Building Interpreters

Information on building custom interpreters is provided through the Haddock Haskell documentation. The entry point in this regard is the LibRISCV.Semantics.buildAST function. This function returns an effect which must then be interpreted. Conceptually, LibRISCV differentiates several modular effects (see the LibRISCV.Effects namespace for a list of available effects). This facilitates reuse and composition of existing interpreters, for example, even a symbolic interpreter may reuse a concrete decoder. Therefore, the LibRISCV library commonly provides a default, concrete interpreter for all effects.

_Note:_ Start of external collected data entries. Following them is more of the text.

K 3.816 0.65 17.958
Si -1.029 8.58 17.991
As 7.225 7.96 18.176

A (211) slab (32 As, 16 K and 32 Si atoms), relaxed in r2SCAN+rVV10 with the first 29 atoms held:
80
Lattice="12.4823 0 0 2.0298 13.3546 0 0 0 28.3139" pbc="T T F"
Si 7.428 1.035 11.841
Si 11.69 6.734 11.824
K 1.844 11.611 11.939
As 9.723 0.645 12.407
Si 8.61 4.324 12.489
As 8.179 8.169 12.601
As 1.1 1.3 12.723
Si 13.151 5.146 12.835
As 12.038 8.824 12.917
K 9.465 11.213 13.385
Si 10.071 2.735 13.5
Si 1.85 8.435 13.483
As 6.034 0.941 13.708
Si 12.41 3.073 13.721
As 6.851 4.764 14.037
K 3.497 3.135 14.277
K 5.248 7.912 14.295
As 1.894 6.283 14.535
Si 8.817 7.975 14.852
As 2.711 10.106 14.864
Si 6.895 2.613 15.089
Si 11.156 8.312 15.072
K 13.792 13.189 15.188
As 9.189 2.224 15.655
Si 8.076 5.902 15.737
As 7.645 9.747 15.849
As 0.566 2.878 15.972
Si 12.617 6.724 16.084
As 11.504 10.402 16.166
K 6.566 4.998 7.441
As 1.747 4.436 7.677
Si 9.869 4.705 8.216
As 3.344 6.242 8.205
K 2.415 10.006 8.494
As 12.439 12.542 8.826
Si 12.118 5.047 8.856
Si 8.484 0.406 8.963
Si 9.182 2.651 9.307
As 8.75 6.49 9.337
As 3.867 12.931 9.532
K 4.141 1.98 9.704
As 12.555 7.217 9.676
K 10.133 9.699 9.83
Si 1.103 3.555 9.851
Si 10.723 1.038 10.242
As 8.678 12.937 10.179
Si 2.34 6.75 10.264
Si 0.66 1.285 10.427
As 7.405 3.185 10.793
K 5.746 6.229 11.021
As 2.476 4.675 11.413
Si 9.355 6.393 11.606
As 3.236 8.51 11.56
K 5.664 12.33 12.301
K 8.905 12.82 16.643
Si 9.543 4.313 16.735
Si 13.763 9.963 16.74
Si 11.875 4.646 16.947
As 5.483 2.51 16.998
As 6.236 6.32 17.15
K 2.998 4.824 17.85
As 1.413 7.824 17.759
K 4.608 9.541 17.943
Si 8.291 9.504 18.147
Si 10.616 9.81 18.207
Si 6.387 4.235 18.288
As 14.125 11.453 18.547
K 11.122 1.408 18.684
As 8.647 3.751 18.849
Si 7.48 7.407 18.804
As 12.488 4.463 19.225
Si 12.142 8.31 19.253
As 10.497 11.862 19.42
Si 11.211 6.269 19.744
Si 8.953 5.87 19.789
As 8.128 11.24 19.764
Si 12.569 10.524 20.046
K 6.377 1.332 20.218
As 5.437 4.647 20.383
As 6.907 6.5 20.969

A (031) slab (32 As, 16 K and 32 Si atoms), relaxed in r2SCAN+rVV10 with the first 30 atoms held:
80
Lattice="13.5079 0 0 -4.8358 12.6126 0 0 0 28.3824" pbc="T T F"
Si 11.295 0.075 11.989
Si 12.646 2.039 11.989
K 1.752 4.715 12.349
K 4.897 9.289 12.349
As -1.451 5.816 12.602
As 2.722 11.885 12.602
K 4.356 0.374 12.855
K 9.883 8.412 12.855
Si 6.97 3.049 13.215
Si 8.32 5.013 13.215
Si 4.891 5.925 13.424
As 4.851 3.639 14.137
As 7.011 6.781 14.137
As -3.317 11.569 14.084
Si 7.655 0.998 14.191
As -0.223 2.467 14.246
Si 10.481 5.108 14.191
As 6.288 11.938 14.246
As 3.109 7.15 14.298
Si 13.244 0.181 14.959
Si 9.815 1.093 15.167
Si 11.166 3.057 15.167
K 0.272 5.732 15.528
K 3.417 10.307 15.528
As 6.078 0.29 15.78
As 10.577 6.834 15.78
K 2.876 1.391 16.033
K 8.402 9.43 16.033
Si 5.489 4.067 16.394
Si 6.84 6.031 16.394
As 2.149 1.114 7.513
Si 6.079 11.16 7.838
As 6.737 4.683 7.981
As 8.762 3.295 8.163
Si -3.309 11.914 8.704
K 3.462 3.854 8.78
K 6.593 7.988 8.81
Si 7.897 12.248 8.973
Si 0.433 1.778 9.057
As -0.053 4.127 9.101
As 4.245 11.174 9.162
K 0.967 12.31 9.25
K -1.999 7.02 9.414
Si 8.409 2.138 10.268
Si 9.738 4.022 10.275
Si 6.425 4.895 10.282
As -2.108 10.708 10.306
Si 9.132 0.041 11.021
As 6.247 2.642 11.017
Si -1.515 4.046 10.967
As 8.474 5.854 11.026
As 7.738 10.992 11.002
As 4.61 6.164 11.077
As 1.313 1.543 11.259
Si -3.678 11.823 11.766
Si 3.469 6.896 16.617
As 3.314 4.563 17.123
As 8.689 12.555 17.306
As 9.661 0.252 17.356
Si 6.143 2.06 17.415
As 11.889 3.464 17.366
Si 9.003 6.065 17.362
As 5.562 7.727 17.381
Si 11.711 1.211 18.101
Si 8.398 2.084 18.107
Si 9.726 3.967 18.114
As 1.899 8.011 18.076
K 1.791 11.699 18.968
K -1.176 6.409 19.133
As 9.055 7.545 19.221
As 4.681 1.979 19.282
Si 4.194 4.328 19.326
Si 5.402 6.47 19.409
K 1.166 2.252 19.602
K 6.707 10.731 19.573
Si 3.1 6.805 19.678
As 9.373 2.811 20.219
As 11.399 1.423 20.401
Si 7.221 7.559 20.544
As 2.478 4.992 20.87

A (251) slab (40 As, 20 K and 40 Si atoms), relaxed in r2SCAN+rVV10:
100
Lattice="13.5079 0 0 -5.7119 15.9678 0 0 0 29.2973" pbc="T T F"
As 8.067 11.954 8.014
As -1.549 12.608 8.137
Si -3.277 11.241 8.539
Si 8.27 8.088 8.627
K 6.691 14.877 8.56
Si 7.008 10 8.794
Si 4.91 10.538 9.212
K 10.607 5.662 9.435
As -3.189 9.117 9.461
As 4.411 12.786 9.498
As 2.55 7.374 9.584
K 1.195 11.329 9.604
As 6.417 4.982 9.668
K 5.042 2.034 10.297
Si -1.866 13.342 10.337
Si 8.212 12.317 10.414
Si 7.41 6.985 10.528
As -4.016 14.355 10.607
As -0.069 14.765 10.644
As 4.279 5.505 10.688
Si 3.913 9.028 10.651
As -0.091 4.861 10.984
Si 5.986 12.806 11.24
K 0.245 1.613 11.314
Si 9.611 10.549 11.275
Si 1.416 6.402 11.377
Si 5.362 7.451 11.516
As -1.817 11.524 11.924
As 5.938 15.044 11.995
K -1.446 7.838 12.201
As 9.007 6.778 12.255
K 2.686 13.883 12.257
As 3.138 10.407 12.435
Si -0.423 15.52 12.821
K 6.747 4.417 13.031
Si 8.858 9.014 12.98
Si 5.305 11.305 12.958
Si -3.873 14.565 12.967
As 3.128 0.59 13.103
As 7.061 1.05 13.073
As 1.508 7.135 13.577
K 1.603 3.846 13.733
Si 6.688 9.548 13.828
Si -2.491 12.815 13.804
Si 7.468 15.05 13.788
As 5.381 7.564 13.862
Si 3.249 8.648 14.026
As -0.444 1.3 14.549
As -0.401 13.76 14.45
K 0.103 10.213 14.55
K 9.862 0.206 14.747
As -3.099 9.119 14.748
As 4.654 12.626 14.847
Si 6.716 1.77 15.271
As 4.584 2.854 15.435
Si 3.277 0.871 15.469
Si -3.215 11.336 15.509
Si 6.744 13.571 15.493
K 8.362 6.572 15.564
As 8.457 3.283 15.72
As 2.903 9.368 16.224
As 6.836 9.828 16.194
Si 1.107 1.405 16.317
K 3.218 6.001 16.267
Si 8.126 11.822 16.331
Si -1.052 15.081 16.339
Si 4.676 10.866 16.476
As 6.827 0.012 16.862
As 0.958 3.641 17.042
K 1.567 12.504 17.04
K 11.411 2.58 17.096
As -1.685 11.342 17.303
As 6.07 14.863 17.374
Si 4.603 2.968 17.781
Si 8.549 4.017 17.92
K 9.72 8.806 17.983
Si -5.358 15.838 18.022
Si -1.733 13.58 18.057
As 10.056 5.558 18.313
Si 6.052 1.39 18.647
As 5.686 4.914 18.61
As 4.322 11.621 18.653
As 8.269 12.031 18.69
Si 2.555 3.433 18.769
Si -3.959 14.07 18.884
K 4.923 8.385 19
Si 6.119 13.044 18.96
As 3.548 5.437 19.629
As 7.415 3.045 19.713
K 3.058 15.058 19.694
As -0.354 1.301 19.837
As -0.158 13.601 19.799
K -0.642 4.757 19.862
Si -0.657 15.848 20.085
Si 2.957 0.418 20.503
Si 1.695 2.331 20.671
K -2.438 11.51 20.738
Si 7.53 15.145 20.758
As 5.802 13.778 21.16
As -3.814 14.432 21.284

A (321) slab (32 As, 16 K and 32 Si atoms), relaxed in r2SCAN+rVV10 with the first 30 atoms held:
80
Lattice="12.4823 0 0 1.4959 15.282 0 0 0 26.8644" pbc="T T F"
Si 0.462 3.067 11.336
As 2.428 6.377 11.45
Si 9.351 8.097 11.399
Si 11.69 8.473 11.543
As 6.568 0.981 11.777
K 4.031 3.246 11.866
As 8.179 10.041 11.997
K 9.465 13.182 12.116
As 12.038 10.748 12.167
Si 8.61 6.259 12.705
Si 7.428 2.908 12.771
Si 1.85 10.488 12.803
Si 13.151 7.137 12.869
As 9.723 2.648 13.407
K 12.296 0.214 13.458
As 1.1 3.355 13.577
K 5.248 10.15 13.708
As 2.711 12.415 13.797
Si 10.071 4.923 14.031
As 6.851 7.019 14.124
Si 12.41 5.299 14.175
Si 8.817 10.33 14.238
As 1.894 8.61 14.288
Si 11.156 10.706 14.381
As 6.034 3.214 14.616
K 3.497 5.479 14.705
As 7.645 12.274 14.836
K 7.435 0.133 14.955
As 11.504 12.981 15.006
Si 8.076 8.492 15.544
K 2.461 10.601 7.472
As 2.664 13.889 7.514
As 1.744 5.459 7.848
K 6.527 5.441 7.877
As 3.378 7.301 8.068
As 8.554 2.327 8.376
Si 0.197 0.296 8.474
Si 10.234 0.489 8.563
Si 9.934 5.926 8.617
As 9.914 14.16 8.572
Si 12.194 6.369 8.85
K 5.576 15.134 8.878
K 10.043 10.832 9.049
As 8.688 7.823 9.148
As 12.589 8.62 9.345
Si 9.296 4.045 9.865
Si 2.366 8.216 9.978
Si 8.106 0.695 10.066
Si 1.088 5.001 10.143
As 1.39 1.134 10.333
K 1.557 13.088 10.631
K 5.741 7.798 10.845
As 10.305 0.458 10.927
As 3.27 10.162 10.926
As 7.43 4.75 11.233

Exemplary interpreters are available as follows:

  1. The concrete interpreter bundled with LibRISCV itself
  2. A symbolic interpreter performing symbolic execution of RISC-V binary code
  3. A custom concrete interpreter for riscv-tests
  4. An interpreter for code generation for RISC-V simulators (uses an older LibRISCV version)
  5. A primitive implementation of dynamic information flow tracking (uses an older LibRISCV version)

Concrete Interpretation

Apart from the library, LibRISCV also provides an executable called riscv-tiny for concrete interpretation of a given RISC-V binary. This interpreter can execute rv32im RISC-V machine code concretely. As an example, assuming you have a RISC-V compiler toolchain available, run the following commands to execute a very simple assembly program:

$ cat sample.S
.globl _start
.myword:
    .word 0xffffffff
_start:
    lw t0, .myword
    addi a0, t0, -1

    # Invalid instruction to cause riscv-tiny exit
    .word 0xffffffff
$ clang --target=-riscv32-unknown-elf -march=rv32i -mabi=ilp32 -nostdlib -o sample sample.S
$ riscv-tiny --trace --registers sample

The sample program loads a value from memory and then decrements this value by 1. The riscv-tiny invocation will then print all instructions executed for this program and exits after encountering the first invalid instruction. Afterward, it will dump all register values. Naturally, the interpreter can also execute more complex code, e.g. compiled C code.

Tests

A unit test suite is available which can be invoked using:

$ cabal test

Furthermore, a version of riscv-tests is included in this repository for performing minimal compliance tests. These tests require a riscv-gnu-toolchain as well as GNU Make. If these dependencies are installed, run the tests using:

$ ./riscv-tests/run.sh

Development

Code should be formatted using fourmolu. A githook for this purpose is available which can be enabled using:

$ git config --local core.hooksPath .githooks

How to Cite

LibRISCV is further described in the following publication:

@inproceedings{tempel2023libriscv,
    author    = "Sören Tempel and Tobias Brandt and Christoph Lüth",
    title     = "Versatile and Flexible Modelling of the {RISC-V} Instruction Set Architecture",
    booktitle = "Trends in Functional Programming",
    year      = "2023",
    publisher = "Springer Nature Switzerland",
    location  = "Boston, MA, USA",
    pages     = "16--35",
    address   = "Cham",
    editor    = "Stephen Chang",
    isbn      = {978-3-031-21314-4},
    doi       = "10.1007/978-3-031-38938-2_2",
}

Acknowledgements

This work was supported in part by the German Federal Ministry of Education and Research (BMBF) within the project EXCL under contract no. 01IW22002 and within the project Scale4Edge under contract no. 16ME0127.

Footnotes

  1. Presently, abstract semantics for custom instructions cannot be supplied without modifying LibRISCV.